By Tim Frank
Pastor, First Baptist Church, Carthage
Focal Passage: John 1:14-18; 8:30-32; 18:36-38
When my older daughter was in high school, one of her assignments was a debate on absolute truth. She had the side in favor of absolute truth.
In order to make the argument for absolute truth, she had to first establish there is one God who is Lord of all, maker of all and above all. Once established, the one true God is absolute truth and what He says is absolute truth. Apart from God, there is no absolute truth. In Him, there is absolute truth.
John 1:14-18 says that God became flesh and lived among us in Jesus Christ. To see Him was to see God. To hear Him was to hear God. Jesus is the embodiment of God’s grace and truth. God’s absolute truth is revealed through Him. The Apostle Paul writes in Colossians 1:15-19; 2:9 that Jesus is “the image of the invisible God” and that “in Him dwells all the fullness of the Godhead bodily.” Therefore, Jesus is God, and He is absolute truth about God.
The question then is asked, “Can we know absolute truth?” That absolute truth exists does not automatically mean it is knowable. Jesus is the embodiment of truth, and He taught that believers in Him could know the truth. John 8:30-32 says that many people were believing in Jesus as Lord and Savior. As they believed, He called them to continue in His Word and be His disciples. The promise He gave to them and to all who believe in Him is that absolute truth can be known and that truth will set one free.
In John 8, Jesus gives a three step process for knowing the truth that sets one free. First, believe in Him through faith and repentance. Second, continue in His Word, the Bible. Third, follow Him as His disciple.

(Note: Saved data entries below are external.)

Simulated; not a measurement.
{"formula": "KEuSiSe4", "space_group": "P2_1/m", "property": "Bader charges", "method": {"name": "r²SCAN+rVV10, with Bader's analysis of the density", "program": "our DFT code", "known_error": "In our tests on over 100 crystals, our DFT code's and VASP's mean charges of an element differed by 0.01 e in the median, and by about 0.3 e at most, in perchlorates, where our DFT code's match a calculation with all the electrons."}, "notes": ["Sites are numbered by element in the order of the structure's list, and are given only where an element's atoms differ by 0.05 e or more.", "A Bader charge is not an oxidation state: in a salt it's usually smaller, and in an alloy it also counts how the atoms share the space.", "Our own script averages the atoms' charges, and gives any maximum of the density on a bond between two like atoms of a non-metal or metalloid to those atoms.", "Electrons between the atoms, as in an electride, count as an atom's unless the density has a maximum there.", "The remaining notes are on the crystal's structure and ground state.", "r²SCAN can make the volume of a compound of divalent Eu 5% too small."], "caution": "The crystal's structure or ground state is in some doubt; see the notes after the results.", "values": {"mean_charges_e": {"K": 0.83, "Eu": 1.63, "Si": 2.22, "Se": -1.17}, "charges_of_unlike_sites_e": {"Se1": -1.27, "Se2": -1.28, "Se3": -1.07}, "mean_basin_volumes_Å3": {"K": 21.4, "Eu": 19.5, "Si": 8.0, "Se": 36.0}}, "structure": {"cell": {"a": 7.026, "b": 6.359, "c": 9.038, "beta": 107.05}, "sites": [["K", "2e", 0.2278, 0.25, 0.4372], ["Eu", "2e", 0.2583, 0.25, 0.9449], ["Si", "2e", 0.7296, 0.25, 0.8143], ["Se", "2e", 0.8983, 0.25, 0.0689], ["Se", "2e", 0.9165, 0.25, 0.6529], ["Se", "4f", 0.4934, 0.5098, 0.7656]], "relaxed_in": "r²SCAN+rVV10", "starting_structure": "a guess, made by putting other elements into another crystal's structure, and relaxing or resizing it with learned potentials"}, "ground_state": {"method": "r²SCAN+rVV10", "program": "our DFT code", "energy_above_hull_meV_per_atom": 4, "magnetic_order": "antiferromagnetic"}, "notes_on_the_results": {"notes": ["The remaining notes are on the crystal's structure and ground state.", "The crystal's relaxation began in space group P2_1 with 14 atoms in the primitive cell, and ended within 0.03 Å of the higher symmetry of space group P2_1/m.", "r²SCAN puts europium's filled 4f states too high, which often closes a gap. In that functional the crystal's electrons nearly fill whole bands, so the real one may well be a semiconductor.", "r²SCAN+rVV10 can choose the wrong magnetic order in a metal."]}, "run_times": {"this_property": ["Our DFT code, r²SCAN+rVV10 single point with Bader charges, with its SCF unconverged (28 atoms, 120 k-points, spin-polarised): 72 min on 16 vCPUs (Intel Xeon).", "Our DFT code, r²SCAN+rVV10 single point with Bader charges (28 atoms, 120 k-points, spin-polarised): 35 min on 32 vCPUs (AMD EPYC).", "Together these used 38 vCPU-hours."]}}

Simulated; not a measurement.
{"formula": "Ba3GeO", "space_group": "Pnma", "property": "effective masses", "method": {"name": "r²SCAN+rVV10 without spin–orbit coupling or phonons, as the bare bands' conductivity masses, averaged over each edge's carriers at 300 K", "program": "The DFT code and BoltzTraP2 26.3.1", "known_error": "In our tests against HSE06 with spin–orbit coupling, r²SCAN's mean masses were 8% off for the electrons of 12 semiconductors and 13% off for the holes of nine, which were mostly too light."}, "notes": ["A carrier's mass is the harmonic mean over directions.", "The distance to the next band is the least at one k-point, among the states within 0.1 eV of the edge.", "Coordinates of k are in the reciprocal axes of the conventional cell."], "caution": "The crystal's structure or ground state is in some doubt; see the notes after the results.", "values": {"electron_mass_mₑ": 0.48, "electron_masses_by_direction_mₑ": {"along b": 0.26, "along a": 0.59, "along c": 1.2}, "electron_density_of_states_mass_mₑ": 0.52, "effective_density_of_conduction_states_at_300_K_per_cm3": 9.3e+18, "conduction_bottom_at": "Γ", "distance_to_the_next_conduction_band_eV": 0.1, "hole_mass_mₑ": 0.64, "hole_masses_by_direction_mₑ": {"along c": 0.48, "along a": 0.76, "along b": 0.77}, "hole_density_of_states_mass_mₑ": 1.8, "effective_density_of_valence_states_at_300_K_per_cm3": 6e+19, "valence_top_at": "near k = (0, 0.1, 0)", "distance_to_the_next_valence_band_eV": 0.0}, "structure": {"cell": {"a": 7.582, "b": 10.701, "c": 7.513}, "sites": [["Ba", "4c", 0.0147, 0.25, 0.0733], ["Ba", "8d", 0.2171, 0.0381, 0.7162], ["Ge", "4c", 0.4706, 0.25, 0.9903], ["O", "4a", 0, 0, 0]], "relaxed_in": "r²SCAN+rVV10", "starting_structure": "a calculated one from the Materials Project"}, "ground_state": {"method": "r²SCAN+rVV10", "program": "dft", "energy_above_hull_meV_per_atom": 0, "magnetic_order": "none"}, "notes_on_the_results": {"notes": ["The remaining notes are on the crystal's structure and ground state.", "In r²SCAN+rVV10, a gap as narrow as this crystal's is often half the real one, or less."]}, "run_times": {"this_property": ["r²SCAN+rVV10 single point with band energies, 6 runs (20 atoms, 36 k-points): from 18 s (bands at 26 k-points) to 88 s (bands at 320 k-points) on 16 vCPUs, summing to 6.2 min.", "r²SCAN+rVV10 single point with band energies (20 atoms, 36 k-points, bands at 1 k-point): 1.8 min on 4 vCPUs (Intel Xeon).", "BoltzTraP2, band interpolation and Boltzmann transport (20 atoms, 9 bands, 637 irreducible k-points): 8 s on 4 vCPUs (Intel Xeon).", "Together these used 1.8 vCPU-hours."]}}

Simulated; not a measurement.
{"formula": "C2Br2F4", "space_group": "P2_1/c", "property": "orbital make-up of the electronic states", "method": {"name": "r²SCAN+rVV10, with Löwdin's projections of the states", "program": "our DFT code", "known_error": "In our tests on 61 crystals, our DFT code and VASP agreed within 0.05 eV on a centre and 1 point on a share nine times in ten, but another choice of orbitals often changes a share by 10 to 60% of itself, and typically moves a centre by 0.1 eV, or by 0.3 for an early metal's d and 0.7 for a metal's p."}, "notes": ["Our DFT code projects the states on free atoms' orbitals, made orthogonal by Löwdin's method, and our own script averages over energy, so counts and shares are approximate.", "A shell's centre is the mean energy of the middle 80% of its filled states, over all its element's atoms, and its marks are the means around their 10% and 90% points. Its count includes its share of the bonds, so a formally empty shell has one too.", "What a shell has below the lowest energy that is counted, as in the 2s bands of N, O and F, is left out, so its count can be short.", "Energies are from the valence-band top, and states are counted down to −12 eV. A shell may have gaps between its marks, so its centre is a mean and needn't be a level. Weight in a distant band can pull a mark far out, and the centre too.", "The shares of the highest filled and the lowest empty state are means over any states that are degenerate with them. Those within 0.3 eV can differ, since a flatter band nearby can outweigh that state.", "The rest of the states lies in shells that aren't named, such as most elements' outer s, or in no orbital, as between the atoms.", "These states are calculated without spin–orbit coupling, which would split Br 4p.", "The remaining notes are on the crystal's structure and ground state.", "In a crystal of molecules, the gap in r²SCAN+rVV10 was typically 35 to 45% narrower than by G₀W₀ in our tests."], "values": {"filled_shells": {"C 2p": {"electrons_per_atom": 1.5, "centre_eV": -6.93, "lower_mark_eV": -8.7, "upper_mark_eV": -2.0}, "Br 4p": {"electrons_per_atom": 5.0, "centre_eV": -1.02, "lower_mark_eV": -4.5, "upper_mark_eV": -0.2}, "F 2p": {"electrons_per_atom": 5.2, "centre_eV": -5.42, "lower_mark_eV": -9.0, "upper_mark_eV": -3.1}}, "shares_within_0.3_eV_of_the_valence_band_top_percent": {"Br 4p": 95, "F 2p": 3, "C 2p": 1, "the rest": 1}, "shares_within_0.3_eV_of_the_conduction_band_bottom_percent": {"Br 4p": 48, "C 2p": 23, "F 2p": 3, "the rest": 26}, "shares_of_the_highest_filled_state_percent": {"Br 4p": 95, "F 2p": 4, "C 2p": 1, "the rest": 1}, "shares_of_the_lowest_empty_state_percent": {"Br 4p": 50, "C 2p": 19, "F 2p": 2, "the rest": 29}}, "structure": {"cell": {"a": 5.874, "b": 6.131, "c": 8.331, "beta": 113.75}, "sites": [["C", "4e", 0.022, 0.1025, 0.4537], ["Br", "4e", 0.3491, 0.2239, 0.5895], ["F", "4e", 0.0036, 0.0483, 0.2936], ["F", "4e", 0.151, 0.752, 0.0621]], "relaxed_in": "r²SCAN+rVV10", "starting_structure": "a calculated one from the Materials Cloud three-dimensional crystals database, as copied in the data set Massive Atomic Diversity"}, "ground_state": {"method": "r²SCAN+rVV10", "program": "our DFT code", "energy_above_hull_meV_per_atom": 144, "magnetic_order": "none"}, "run_times": {"this_property": ["Our DFT code, r²SCAN+rVV10 single point with density of states (16 atoms, 80 k-points, 720-point k-mesh for the density of states): 34 s on 16 vCPUs (Intel Xeon)."]}}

Apart from Jesus, a person does not know, nor can understand, the absolute truth of God or His Word. Those truths are spiritually discerned only through the Holy Spirit of God working within the Believer (I Corinthians 2:14). He, the Spirit of truth, is our teacher who guides us into all truth of God (John 16:12-15).
In John 18:36-38, Jesus was on trial before the Roman Governor Pontius Pilate. He was questioned regarding His claim to being a king and seeking to establish a kingdom. Jesus affirmed He was a King but then shared that His kingdom was not of this world.
He told Pilate that He came into the world to testify to the truth. Pilate voices the question so many have asked through the millennium, “What is truth?”
Pilate lived in a world where the only absolute was the word of Caesar. He did not realize that the embodiment of absolute truth, God Himself, was standing before his eyes. The truth he sought, the truth that would set him free, was found in the person of Jesus Christ.
Perhaps you wrestle with the question of absolute truth. You ask with Pilate, “What is truth?” The answer you are seeking is found in Jesus. He is truth. He is absolute truth. The only way to know truth is through knowing Jesus Christ. Know Him; know truth. Continue in His Word; learn truth. Follow Him; live truth.